USD/JPY is showing a slight decline, trying to develop a strong "bearish" momentum formed last Friday. The instrument is testing 141.70 for a breakdown, while investors are assessing macroeconomic statistics from Japan.

Industrial Production in August fell by 3.3% after increasing by 3.1% against a forecast of –0.9%, and in annual terms the figure fell sharply by 4.9% after growing by 2.9%. In turn, Retail Sales accelerated from 2.7% to 2.8% year-on-year, against preliminary estimates of 2.3%, and from 0.2% to 0.8% month-on-month, while Large Retailer Sales increased from 1.0% to 5.0%. Housing Starts fell 5.1% after falling 0.2% in the previous month, while Construction Orders fell 62.8% to 8.7%.

Meanwhile, the yen is receiving additional support from the election victory of the leader of the country's ruling Liberal Democratic Party, former Japanese Defense Minister Shigeru Ishiba. The official said the Bank of Japan, which is mandated to achieve price stability, will work closely with the government and monetary policy should remain accommodative given current economic conditions. In this, his position differs markedly from that of his main rival, Sanae Takaichi, whose victory was predicted by a greater number of analysts. On fiscal policy, Ishiba said he intends to put together a package of measures to reduce the cost of living in the near future, with a particular focus on helping low-income households. Earlier, Bank of Japan Governor Kazuo Ueda signaled that he was prepared to further raise borrowing costs if the regulator made progress in reaching the 2.0% inflation target.

Today at 15:45 (GMT 2), the US will present September statistics on Chicago Purchasing Managers' Index, forecasts for which suggest growth from 46.1 points to 46.5 points, as well as Dallas Fed Manufacturing Business Index, where an increase from –9.7 points to –4.5 points is expected. In addition, at 19:00 (GMT 2), the Chair of the US Federal Reserve, Jerome Powell, will speak.

Support and resistance

Bollinger Bands on the daily chart demonstrate flat dynamics. The price range is trying to consolidate, while remaining spacious enough for the current activity level in the market. MACD is declining, having formed a new sell signal (located below the signal line).
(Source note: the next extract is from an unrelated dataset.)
Computed values

4H-SiC (space group P63mc), Sr on Si's site, 4H polytype, quasi-cubic (k) Si site, charge -2, no free-carrier scattering, 1e20 defects/cm³, averaged over directions; PBEsol (partly with r2SCAN force constants) + T-matrix and Boltzmann transport (remark: the same calculation in r2SCAN missed its lab check on dopants that give free carriers; the defect's scattering is probably a little low; may not be converged in the phonon mesh; from a small supercell, whose images affect the defect strongly); reduction of the lattice thermal conductivity at 300 K 68 %; added thermal resistivity at 300 K 5.1 m K/kW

Stochastic shows a more confident decline but at the moment it is rapidly approaching its lows, indicating risks of the US dollar being oversold in the ultra-short term.

Resistance levels: 142.50, 143.35, 144.00, 145.00.

Support levels: 141.76, 141.00, 140.00, 139.35.

USD/JPY: Japan's new Prime Minister says soft monetary policy needs to continue

USD/JPY: Japan's new Prime Minister says soft monetary policy needs to continue

Trading tips

Short positions can be opened after a confident breakdown of the current support at 141.76 with a target of 140.00. Stop-loss — 142.50. Implementation time: 1-2 days.

A rebound from 141.76 as from support followed by a breakout of 142.50 may become a signal for opening new long positions with the target at 144.00. Stop-loss — 141.76.